A growing number of governments, from the municipal to the international, have thrown their weight behind the idea. But Finland's model looks to be the most robust and likely to be the first 'waste free' nation.


The E.U. launched its action plan for the transition to a circular economy in 2015, then updated it in 2020 to encourage companies to design products - from laptops to jeans - so that they last longer and can be more easily repaired. The European Parliament has now passed a resolution demanding additional measures that would allow it to adopt a fully circular carbon-neutral economy by 2050. Some member states have also drafted similar plans at the national level.


Among them, Finland stands out for the comprehensiveness of its approach. Back in 2016, it became the first to adopt a national “road map” to a circular economy - a commitment it reaffirmed last year by setting targeted caps on natural-resource extraction.

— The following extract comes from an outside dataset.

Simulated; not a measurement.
{"formula": "ZnS", "space_group": "R3m", "property": "effective masses", "method": {"name": "HSE06 with spin–orbit coupling for the holes and without phonons, as the bare bands' conductivity masses, averaged over each edge's carriers at 300 K", "program": "dft", "known_error": "In our tests on 15 crystals without moments and with gaps over 1 eV, HSE06's electron masses were typically 10% from the measured ones, while holes' are less sure."}, "notes": ["The remaining notes are on the crystal's structure and ground state.", "The gap in r²SCAN is typically 20 to 30% too narrow, by our tests."], "values": {"electron_mass_mₑ": 0.21, "electron_density_of_states_mass_mₑ": 0.2, "effective_density_of_conduction_states_at_300_K_per_cm3": 2.3e+18, "hole_mass_mₑ": 1.3, "hole_mass_in_the_lightest_direction_mₑ": 1.2, "hole_mass_in_the_heaviest_direction_mₑ": 1.7, "hole_density_of_states_mass_mₑ": 1.4, "effective_density_of_valence_states_at_300_K_per_cm3": 4.1e+19}, "measured": ["Measured on ZnS (phase not stated): electron mass 0.28 m_e (at Γ).", "Measured on ZnS (F-43m): electron mass 0.2 m_e (infrared cyclotron resonance in pulsed fields).", "Measured on ZnS (hexagonal (C6v)): electron mass 0.28 m_e (single crystal).", "Measured on ZnS (phase not stated): hole mass 0.59 m_e.", "Measured on ZnS (phase not stated): hole mass 0.57 m_e (average weighted mass).", "Measured on ZnS (phase not stated): hole mass 0.58 m_e."], "structure": {"cell": {"a": 3.81, "c": 168.079}, "sites": [["Zn", "3a", 0, 0, 0], ["Zn", "3a", 0, 0, 0.0371], ["Zn", "3a", 0, 0, 0.0926], ["Zn", "3a", 0, 0, 0.1482], ["Zn", "3a", 0, 0, 0.1852], ["Zn", "3a", 0, 0, 0.2408], ["Zn", "3a", 0, 0, 0.2963], ["Zn", "3a", 0, 0, 0.3519], ["Zn", "3a", 0, 0, 0.4074], ["Zn", "3a", 0, 0, 0.463], ["Zn", "3a", 0, 0, 0.5371], ["Zn", "3a", 0, 0, 0.5926], ["Zn", "3a", 0, 0, 0.6482], ["Zn", "3a", 0, 0, 0.7223], ["Zn", "3a", 0, 0, 0.7778], ["Zn", "3a", 0, 0, 0.8334], ["Zn", "3a", 0, 0, 0.8889], ["Zn", "3a", 0, 0, 0.9445], ["S", "3a", 0, 0, 0.0139], ["S", "3a", 0, 0, 0.051], ["S", "3a", 0, 0, 0.1065], ["S", "3a", 0, 0, 0.162], ["S", "3a", 0, 0, 0.1991], ["S", "3a", 0, 0, 0.2547], ["S", "3a", 0, 0, 0.3102], ["S", "3a", 0, 0, 0.3658], ["S", "3a", 0, 0, 0.4213], ["S", "3a", 0, 0, 0.4769], ["S", "3a", 0, 0, 0.551], ["S", "3a", 0, 0, 0.6065], ["S", "3a", 0, 0, 0.662], ["S", "3a", 0, 0, 0.7361], ["S", "3a", 0, 0, 0.7917], ["S", "3a", 0, 0, 0.8473], ["S", "3a", 0, 0, 0.9028], ["S", "3a", 0, 0, 0.9584]], "relaxed_in": "r²SCAN", "starting_structure": "a calculated one from the Materials Project"}, "ground_state": {"method": "r²SCAN", "program": "dft", "energy_above_hull_meV_per_atom": 0, "magnetic_order": "none"}, "notes_on_the_results": {"notes": ["Electrons at 300 K, from the DFT code's levels in HSE06, without spin–orbit coupling, which in r²SCAN hardly moves the levels near the edge. The sums are on a k-mesh of 37,632 points, calculated only where there are carriers. HSE06's levels were found at 59 distinct points, and give a gap of 3.39 eV. The electrons lie in one valley at Γ.", "Over all their valleys, the conductivity mass is 0.21 mₑ in all directions. The density-of-states mass is 0.20 mₑ, and so the complexity factor is 1.0, which is that mass over the conductivity mass's harmonic mean in all three directions, both unrounded, to the power 3/2. Somewhere among the calculated states within 0.1 eV of the edge, the band meets the next. At the centre of the edge's valley, the two are 0.21 eV apart.", "The sums are corrected by the error that their k-mesh leaves in r²SCAN. That correction lowers the mean mass by 3%.", "The electrons' k-points were shared among 5 runs, each of which made HSE06 self-consistent anew, so they took more computing than one run would need.", "Holes at 300 K, from the DFT code's levels in HSE06, with spin–orbit coupling. The sums are on a k-mesh of 1,944 points, calculated only where there are carriers. HSE06's levels were found at 31 distinct points, and give a gap of 3.36 eV. The holes lie in one valley at Γ.", "Over all their valleys, the conductivity mass is 1.19 mₑ in the ab plane and 1.66 along c, with a harmonic mean of 1.32. The density-of-states mass is 1.39 mₑ, and so the complexity factor is 1.1, which is that mass over the conductivity mass's harmonic mean in all three directions, both unrounded, to the power 3/2. Somewhere among the calculated states within 0.1 eV of the edge, the band meets the next. At the centre of the edge's valley, the next three bands lie 4, 30 and 36 meV lower.", "A correction from r²SCAN for the sums' k-mesh changes the mean mass by under 3%.", "The holes' k-points were shared among 5 runs, each of which made HSE06 self-consistent anew, so they took more computing than one run would need."]}, "run_times": {"this_property": ["HSE06 single point with band energies, 6 runs (36 atoms): from 2.3 min (25 k-points, bands at 3 k-points) to 5.7 min (25 k-points, bands at 14 k-points) on 32 vCPUs (Intel Xeon), summing to 24 min.", "r²SCAN single point with band energies, 10 runs (36 atoms, 25 k-points): from 17 s (bands at 9 k-points) to 79 s (bands at 44 k-points) on 32 vCPUs (Intel Xeon), summing to 8.1 min.", "r²SCAN+SOC single point with band energies, 39 runs (36 atoms, 25 k-points): from 3.0 min (bands at 8 k-points) to 9.7 min (bands at 21 k-points) on 32 vCPUs (Intel Xeon), summing to 3.8 h.", "HSE06+SOC single point with band energies, 5 runs (36 atoms, 25 k-points): from 19 min (bands at 2 k-points) to 65 min (bands at 7 k-points) on 16 vCPUs (Intel Xeon), summing to 3.4 h.", "Together these used 194 vCPU-hours."]}}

Like other nations, Finland supports entrepreneurship in creative reuse, or upcycling (especially in its important forestry industry), urges public procurements that rely on recycled and repurposed materials, and seeks to curb dramatically the amount of waste going to landfill.


But from the beginning, crucially, the country of 5.5 million has also focused on education, training its younger generations to think of the economy differently than their parents and grandparents do. “People think it’s just about recycling,” says Nani Pajunen, a sustainability expert at Sitra, the public innovation fund that has spearheaded Finland’s circular conversion. “But really, it’s about rethinking everything - products, material development, how we consume.” To make changes at every level of society, Pajunen argues, education is key - getting every Finn (from kindergarten upwards) to understand the need for a circular economy, and how they can be part of it.

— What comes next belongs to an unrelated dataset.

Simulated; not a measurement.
{"formula": "AgBiSe2", "space_group": "R-3m", "property": "point defect", "of": {"defect": "Bi vacancy"}, "method": {"name": "r²SCAN supercell at one k-point, searched from several starting structures in PBEsol, corrected for its size, and set against HSE06's band edges", "program": "VASP 6.6.1, with our DFT code for the band edges and the permittivity, and pydefect 0.10.1 for the correction"}, "notes": ["Charges from +1 to −3 were calculated, in a supercell of 48 atoms whose images lie 10.9 Å apart. There, at one mean-value k-point, away from Γ, VASP relaxed 20 defect structures with PBEsol, and then, with r²SCAN, the best at each charge that the defect held. A relaxation stops, often at its first step in the second functional, once it is predicted to gain under 4 meV more in the first or 8 meV in the second, and that gain is counted. One that runs out of steps may have up to 50 meV left. The size correction (after Kumagai and Oba) uses a static permittivity of 41 to 105 by axis.", "At a charge of −1 or above, the vacancy's holes can bond the anions around it in many ways. So further starting structures brought those anions together, or moved one towards the empty site. The most promising new structures, if any, were also relaxed in r²SCAN, and count where it finds them clearly lower. A still lower one isn't ruled out.", "The remaining notes are on the crystal's structure and ground state.", "A measured crystal that otherwise matches it is reported with a distortion to a lower symmetry, which the calculated one lacks.", "r²SCAN puts Cu's and Ag's filled d levels too high, so such a compound's gap is typically 0.6 to 1.1 eV too narrow, and can close.", "With spin–orbit coupling a gap in r²SCAN is usually too narrow, so it needn't be nearer the real one than the gap without."], "caution": "Some of these results are doubtful; see the notes after them.", "structure": {"cell": {"a": 4.171, "c": 19.801}, "sites": [["Ag", "3a", 0, 0, 0], ["Bi", "3b", 0, 0, 0.5], ["Se", "6c", 0, 0, 0.2538]], "relaxed_in": "r²SCAN", "starting_structure": "a measured one from the Crystallography Open Database"}, "values": {"host_band_gap_eV": 0.72, "stable_charges": [1, -3], "further_charges_may_be_stable": true, "transition_levels": [{"charges": "+1/-3", "above_valence_band_eV": 0.06, "below_conduction_band_eV": 0.67}], "formation_energy_with_fermi_level_at_valence_band_top_eV": {"+1": 1.22, "-3": 1.46}, "formation_energy_with_fermi_level_in_mid_gap_eV": 0.37, "growth_for_these_energies": {"favours_the_defect": "most", "chemical_potentials_from_elements_at_0_K_eV": {"Bi": -1.02}, "in_equilibrium_with": ["solid AgSe₂ (structure by analogy)"]}, "opposite_growth": {"chemical_potentials_from_elements_at_0_K_eV": {"Bi": -0.45}, "in_equilibrium_with": ["elemental Ag", "solid Bi₂Se₃ from the Materials Project"], "adds_to_formation_energy_eV": 0.58}}, "ground_state": {"method": "r²SCAN", "program": "our DFT code", "energy_above_hull_meV_per_atom": 0, "magnetic_order": "none"}, "notes_on_the_results": {"notes": ["Aligned by the mean electrostatic potential, HSE06's valence-band top lies 0.24 eV below r²SCAN's, and its conduction-band bottom level with r²SCAN's, whose gap is 0.48 eV with the supercell's settings. These values leave out spin–orbit coupling, which narrows the ground state's gap by 0.28 eV. Unless it is said below, a deep level stays put while those edges move, so its depth changes by that edge's shift.", "The level (+1/−3) takes more than one electron at once (negative U), and there the charge 0 lies 0.17 eV higher by a hydrogen-like estimate, −1 lies 0.11 eV higher by a hydrogen-like estimate and −2 lies 0.05 eV higher by a hydrogen-like estimate.", "At a charge of −3, its 6 nearest Se (at first 2.96 Å away) move about 0.1 Å outwards. At a charge of +1, one Se atom nearby moves 2.7 Å, into the empty site, and then has 2 Se at 2.39 to 2.44 Å.", "At a charge of −1 it or the atoms near it can rearrange, but the best such structure that was found misses being stable by 0.38 eV where it comes nearest: one Se atom nearby moves 1.1 Å towards the site, and then has 1 Se at 2.45 Å, 1 Ag at 2.85 Å and 1 Bi at 2.94 Å, while one other Se atom moves 0.9 Å towards the site.", "With the Fermi level less than 0.24 eV below the conduction-band bottom its energy is below zero, so it would form until it had pushed the Fermi level back.", "The level (+1/−3) lies so near the valence-band top that the charge +1 may not be stable. Only the nearest neighbours are listed, so longer bonds may be left out.", "The remaining notes are on the crystal's structure and ground state.", "The crystal's relaxation began in space group P-3m1 with 12 atoms in the primitive cell, and ended within 0.03 Å of the higher symmetry of space group R-3m.", "Learned potentials relaxed some other structures of this formula and put them higher, and DFT didn't calculate them, so one may still be lower."], "on_the_method": {"known_error": "This sort of defect wasn't checked systematically, but donors' levels deeper than 0.1 eV were 0.4 eV from measured ones on average, and anion vacancies' 0.6 eV; formation energies were 0.5 eV off for Schottky and Frenkel pairs, nearly all in halides, and a like calculation of neutral oxygen vacancies was 0.8 eV off."}}, "run_times": {"this_property": ["Our DFT code, HSE06 single point with band energies (4 atoms, 196 k-points, bands at 7 k-points): 80 s on 16 vCPUs (AMD EPYC).", "Our DFT code, HSE06 single point (4 atoms, 196 k-points): 23 s on 16 vCPUs (AMD EPYC).", "Our DFT code, r²SCAN single point with band energies (4 atoms, 196 k-points, bands at 4 k-points): 7 s on 4 vCPUs (AMD EPYC).", "Our DFT code, r²SCAN DFPT Γ-point phonons, permittivity and Born charges with their ground state (4 atoms, 256 k-points, 1,372-point k-mesh for the density and further k-points of its own for the field's response): 53 s on 16 vCPUs (AMD EPYC).", "pydefect, finite-size charge corrections, 22 runs: 2 to 3 s each on 4 vCPUs, summing to 53 s.", "Its runs, timed or not, include those on the perfect crystal, and any on an element, but not those behind its hull of competing phases."]}}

A pilot program to help teachers incorporate the notion into curriculums in 2017 “just snowballed,” says Pajunen. “By the end of the two years, 2,500 teachers around the country had joined the network - far more than we had directly funded.”

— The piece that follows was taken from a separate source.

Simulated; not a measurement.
{"formula": "NaCd6F12", "space_group": "R-3", "property": "orbital make-up of the electronic states", "method": {"name": "r²SCAN, with Löwdin's projections of the states", "program": "our DFT code", "known_error": "In our tests on 61 crystals, our DFT code and VASP agreed within 0.05 eV on a centre and 1 point on a share nine times in ten, but another choice of orbitals often changes a share by 10 to 60% of itself, and typically moves a centre by 0.1 eV, or by 0.3 for an early metal's d and 0.7 for a metal's p."}, "notes": ["Our DFT code projects the states on free atoms' orbitals, made orthogonal by Löwdin's method, and our own script averages over energy, so counts and shares are approximate.", "A shell's centre is the mean energy of the middle 80% of its filled states, over all its element's atoms, and its marks are the means around their 10% and 90% points. Its count includes its share of the bonds, so a formally empty shell has one too.", "What a shell has below the lowest energy that is counted, as in the 2s bands of N, O and F, is left out, so its count can be short.", "In our tests against measurement (in arXiv:1505.05245 and arXiv:2007.11150), r²SCAN put the d states of Zn and Cd 1.6 to 3.2 eV too high.", "Energies are from the Fermi level, and states are counted down to −12 eV, or −17 for Cd 4d. A shell may have gaps between its marks, so its centre is a mean and needn't be a level. Weight in a distant band can pull a mark far out, and the centre too.", "Densities of states are of both spins, and are converged to about 5%, except beside narrow peaks and in dips. Those at the Fermi level are averaged over about 0.1 eV, so beside a steep edge they take in its tail."], "caution": "Some of these results are doubtful; see the notes after them.", "values": {"filled_shells": {"Cd 4d": {"electrons_per_atom": 10.0, "centre_eV": -9.56, "lower_mark_eV": -10.2, "upper_mark_eV": -7.5}, "F 2p": {"electrons_per_atom": 5.8, "centre_eV": -6.53, "lower_mark_eV": -9.0, "upper_mark_eV": -5.4}}, "states_at_the_fermi_level_per_eV_per_atom": 0.071, "mean_states_per_eV_per_atom_in_ranges_from_the_fermi_level": {"−1.5 to 0 eV": 0.035, "−0.3 to 0 eV": 0.064, "0 to 0.3 eV": 0.067, "0 to 1.5 eV": 0.088}, "shares_at_the_fermi_level_percent": {"F 2p": 14, "the rest": 86}, "states_at_the_fermi_level_per_eV_per_atom_of_its_element": {"Cd 4d": 0.0, "F 2p": 0.015}}, "structure": {"cell": {"a": 10.121, "c": 9.224}, "sites": [["Na", "3a", 0, 0, 0], ["Cd", "18f", 0.0513, 0.2599, 0.655], ["F", "18f", 0.0384, 0.2177, 0.3958], ["F", "18f", 0.0402, 0.2188, 0.8941]], "relaxed_in": "r²SCAN", "starting_structure": "a calculated one from the Alexandria database"}, "ground_state": {"method": "r²SCAN", "program": "our DFT code", "energy_above_hull_meV_per_atom": 52, "magnetic_order": "none"}, "notes_on_the_results": {"notes": ["Within 1.5 eV of the Fermi level the density of states, per eV and atom and averaged over about 0.1 eV, is highest (0.13) at the upper end of that range. Unaveraged, it is under 0.002, as in a gap or a very light band, from about −5.13 to −1.48 eV.", "The rest of the states lies in shells that aren't named, such as most elements' outer s, or in no orbital, as between the atoms. At the Fermi level it is so large that the named shells are a poor description. Most metals' empty p shells aren't projected on, so their neighbours' counts and shares take in part of that weight.", "The remaining notes are on the crystal's structure and ground state.", "The ground state's Fermi level lies about 1.5 eV above a gap of about 3.7 eV, with 1 electron between them for every 19 atoms.", "In our runs, under 1% of the halogen-rich crystals that began from a measured structure were metals without moments. So the real crystal may distort, split its valences or take moments, and have a gap, though HSE06 seldom opened one in such a metal's own structure."]}, "run_times": {"this_property": ["Our DFT code, r²SCAN single point with density of states (19 atoms, 6×6×6 k-mesh, 11×11×11 k-mesh for the density of states): 48 s on 16 vCPUs (Intel Xeon)."]}}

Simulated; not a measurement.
{"formula": "SrV13O18", "space_group": "P1", "property": "pair of antisites", "of": {"defect": "Sr and V on each other's sites", "charge": 0}, "method": {"name": "r²SCAN+U (U = 1 eV on V) supercell, relaxed in a fixed cell", "program": "dft", "known_error": "It wasn't checked against measurement; in our tests larger cells changed it by up to 0.52 eV, and may change it by more where the two atoms aren't neighbours or leave their sites."}, "notes": ["Those differ slightly, which adds to the error of any difference between the runs, and can by itself fail a check.", "Only the neutral defect was calculated, though in a crystal with a gap a charged one may cost less.", "An element's sites are numbered in the order in which the structure lists them.", "The remaining notes are on the crystal's structure and ground state.", "In our tests on oxides, the gap in r²SCAN with a U missed measured ones by 0.5 eV on average, and was about as often too wide as too narrow.", "r²SCAN+U can choose the wrong magnetic order, or give one to a crystal that really has none.", "With a U, an order of the d orbitals can distort a crystal far more than it really does."], "structure": {"cell": {"a": 7.136, "b": 7.753, "c": 7.77, "alpha": 110.53, "beta": 107.2, "gamma": 108.67}, "sites": [["Sr", "1a", 0, 0, 0], ["V", "1a", 0.0537, 0.1978, 0.4991], ["V", "1a", 0.1024, 0.6746, 0.1858], ["V", "1a", 0.234, 0.6434, 0.584], ["V", "1a", 0.329, 0.5727, 0.943], ["V", "1a", 0.3662, 0.0501, 0.619], ["V", "1a", 0.4249, 0.5103, 0.3079], ["V", "1a", 0.4872, 0.9987, 0.989], ["V", "1a", 0.5568, 0.4887, 0.6765], ["V", "1a", 0.6064, 0.9557, 0.368], ["V", "1a", 0.6492, 0.4276, 0.052], ["V", "1a", 0.7453, 0.3729, 0.4178], ["V", "1a", 0.8635, 0.3087, 0.7937], ["V", "1a", 0.9244, 0.8115, 0.4909], ["O", "1a", 0.0399, 0.4603, 0.6765], ["O", "1a", 0.0878, 0.9371, 0.3538], ["O", "1a", 0.1522, 0.4205, 0.0463], ["O", "1a", 0.2012, 0.9016, 0.7418], ["O", "1a", 0.255, 0.3772, 0.4229], ["O", "1a", 0.3149, 0.828, 0.1012], ["O", "1a", 0.3624, 0.3302, 0.7753], ["O", "1a", 0.3889, 0.7817, 0.4429], ["O", "1a", 0.4591, 0.2623, 0.1531], ["O", "1a", 0.5135, 0.7357, 0.8428], ["O", "1a", 0.5809, 0.2197, 0.5377], ["O", "1a", 0.6148, 0.6808, 0.2202], ["O", "1a", 0.6596, 0.1625, 0.8771], ["O", "1a", 0.7246, 0.6392, 0.5692], ["O", "1a", 0.7694, 0.1123, 0.2525], ["O", "1a", 0.8339, 0.5682, 0.9308], ["O", "1a", 0.8835, 0.0635, 0.63], ["O", "1a", 0.9389, 0.5455, 0.3219]], "relaxed_in": "r²SCAN+U (U = 1 eV on V)", "starting_structure": "a calculated one from the Materials Project"}, "values": {"energy_to_exchange_two_nearby_atoms_eV": null}, "ground_state": {"method": "r²SCAN+U", "program": "dft", "energy_above_hull_meV_per_atom": 4, "magnetic_order": "antiferromagnetic"}, "notes_on_the_results": {"notes": ["Its energy isn't settled. The relaxation of one of its forms didn't finish, and that may lie lower than the rest. In a supercell of 128 atoms that repeats every 8.7 Å, the calculation gave 4.51 eV for the exchange of Sr–V13 (3.50 Å). Relaxed again without the swap, the supercell stays 0.12 eV above the undistorted crystal, so the swap is set against the undistorted one, with only 0.05 eV taken off for that. A lone swap's energy in this crystal may be very different, so nothing here counts as a value. A learned potential (PET-OMat) finds the crystal itself ready to distort, which may be its own error, so DFT started from the undistorted crystal. Other minima weren't looked for, and one may be lower. Sr–V12 (3.54 Å) doesn't count, since on relaxing one of the two atoms goes back to its own site. But the exchange of Sr–V12 (3.54 Å) then leaves another defect, with an atom of V 2.8 Å from the nearest V site. That takes only about 3.0 eV, on the relaxation's k-points and with no further check, so the crystal may disorder more easily than its swap suggests.", "The remaining notes are on the crystal's structure and ground state.", "The crystal's relaxation began in space group R-3 with 32 atoms in the primitive cell, and didn't keep that symmetry."]}, "run_times": {"this_property": ["The learned potential PET-OMat, relaxations of a supercell with an antisite pair, 2 runs (128 atoms): 39 s (1 defect position) and 2.3 min (26 defect positions) on 16 vCPUs.", "r²SCAN+U relaxation in a fixed cell, 23 runs (128 atoms, 8 k-points, spin-polarised): from 6.9 min (7 steps) to 31 min (37 steps) on 16 vCPUs (AMD EPYC), summing to 7.5 h.", "r²SCAN+U single point, 28 runs (128 atoms, spin-polarised): from 3.4 min (8 k-points) to 20 min (36 k-points) on 16 vCPUs (AMD EPYC), summing to 2.8 h.", "r²SCAN+U relaxation in a fixed cell, unfinished (128 atoms, 8 k-points, spin-polarised): 5.0 h on 16 vCPUs (AMD EPYC).", "r²SCAN+U relaxation in a fixed cell, unconverged, 2 runs (128 atoms, 8 k-points, spin-polarised): 50 min (63 steps) and 58 min (61 steps) on 16 vCPUs (AMD EPYC).", "r²SCAN+U single point, 2 runs (64 atoms, spin-polarised): 69 s (16 k-points) and 3.9 min (72 k-points) on 16 vCPUs (AMD EPYC).", "r²SCAN+U single point (128 atoms, 8 k-points, spin-polarised): 33 min on 16 vCPUs (AMD EPYC).", "r²SCAN+U relaxation in a fixed cell, 7 runs (128 atoms, 8 k-points, spin-polarised): from 14 min (12 steps) to 25 min (29 steps) on 16 vCPUs (AMD EPYC), summing to 2.2 h.", "Together these used 320 vCPU-hours.", "Its runs, timed or not, include those on the perfect crystal."]}}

It’s an uplifting change from the catastrophe and dystopia that often characterizes education about sustainable development, says Anssi Almgren, who helped design the curriculum for the city of Helsinki. “Children have so many great ideas, and we wanted to enable them to think about solutions.”


In a nation whose education system, considered by many to be the best in the world, rests heavily on experiential learning (and not at all on homework, which is practically non-existent), the solutions-based approach of studying circular economy adapts to all levels of formal education.


Already, by the time kids reach university, their grounding in circularity is strong enough that they can apply the principle to advanced research.


Finland accepts it still has a long way to go. Although the amount of waste going to landfill has decreased so dramatically in the past two decades as to be almost negligible, Finns are actually producing more waste per capita than they were a few years ago - they’re just turning it into something else. “In that sense, we are still living in the linear model,” says Sitra’s project director for circular economy, Kari Herlevi. “We’re better at recycling, but we have not been able to turn the tide fully.”


Finland is seeking to position itself as a model for other countries; to that end, Sitra has published guidelines to help other nations develop their own circular-economy road maps, and has begun collaborating with the African Development Bank to further steps toward circularity across that continent. But its unique combination of small population, political will, a muscular entrepreneurial culture and that strong education system suggests that any country seeking to follow in its footsteps is going to need to look beyond merely phasing out landfills and funding cool startups to a bigger, more holistic picture.